* _Problem to solve_
Reproduce only the lines from the one containing "volume: 21.8 Å³ per atom" through the end of the data, exactly as they stand.
*** Opening of Input material ***
First-principles data

According to rev-vdW-DF2, SrScHfPt2 (space group I-4m2) has a density of states within about 0.2 eV of the Fermi level of 0.878 states/eV per atom. According to mBEEF, a (100) thin film of BaPt4Si4 (approximately 13 Å thick, indexed in the unit cell of the ordered structure) has a density of states within about 0.2 eV of the Fermi level of 0.316 states/eV per atom.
Ti-site-substituted SrTiO₃ in the perovskite structure (1 Hf per 4 f.u.) ((001) film at -1% biaxial strain, space group P1, pseudocubic axes a ≤ b, single domain at 0 K and fixed strain) was studied in LDA (remark: the same calculation in r2SCAN+rVV10 missed its lab check; functionals give different space groups; for one orientation of the dopants; the cell is polar, so this may be a frozen ferroelectric's response; omits the quantum motion that keeps real SrTiO3 non-polar), where its lowest principal static permittivity equals 48.1, its middle principal static permittivity equals 191 and its highest principal static permittivity equals 203.

a (101) superlattice of rutile TiO2 and SnO2 (2 and 1 cation planes in turn, stress-free, space group P21/c, the ideal rutile cell's axes, single domain at 0 K and fixed strain) was studied in PBEsol (remark: the same calculation in r2SCAN+rVV10 missed its lab check; the rutile cell can't hold a distortion that may lower it; undoped rutile TiO2 comes out much too soft), where its lowest principal static permittivity equals 31.2, its middle principal static permittivity equals 33.6 and its highest principal static permittivity equals 47.2.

Computed values

MgSc2S4 (Fd-3m), +3% uniaxial strain along [001]
functional: PET-MAD-S 1.6 (machine-learned potential)
volume: 21.8 Å³ per atom
experiment: unstrained MgSc2S4 (Fd-3m): volume 21.43 Å³/atom (diffraction)

orthorhombic Hf2Zn3Al3 (Pmmm, no. 47)
functional: DFT-PBEsol
volume: 16.0 Å³ per atom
*** Close of Input material ***
* _Task result_
volume: 21.8 Å³ per atom
experiment: unstrained MgSc2S4 (Fd-3m): volume 21.43 Å³/atom (diffraction)

orthorhombic Hf2Zn3Al3 (Pmmm, no. 47)
functional: DFT-PBEsol
volume: 16.0 Å³ per atom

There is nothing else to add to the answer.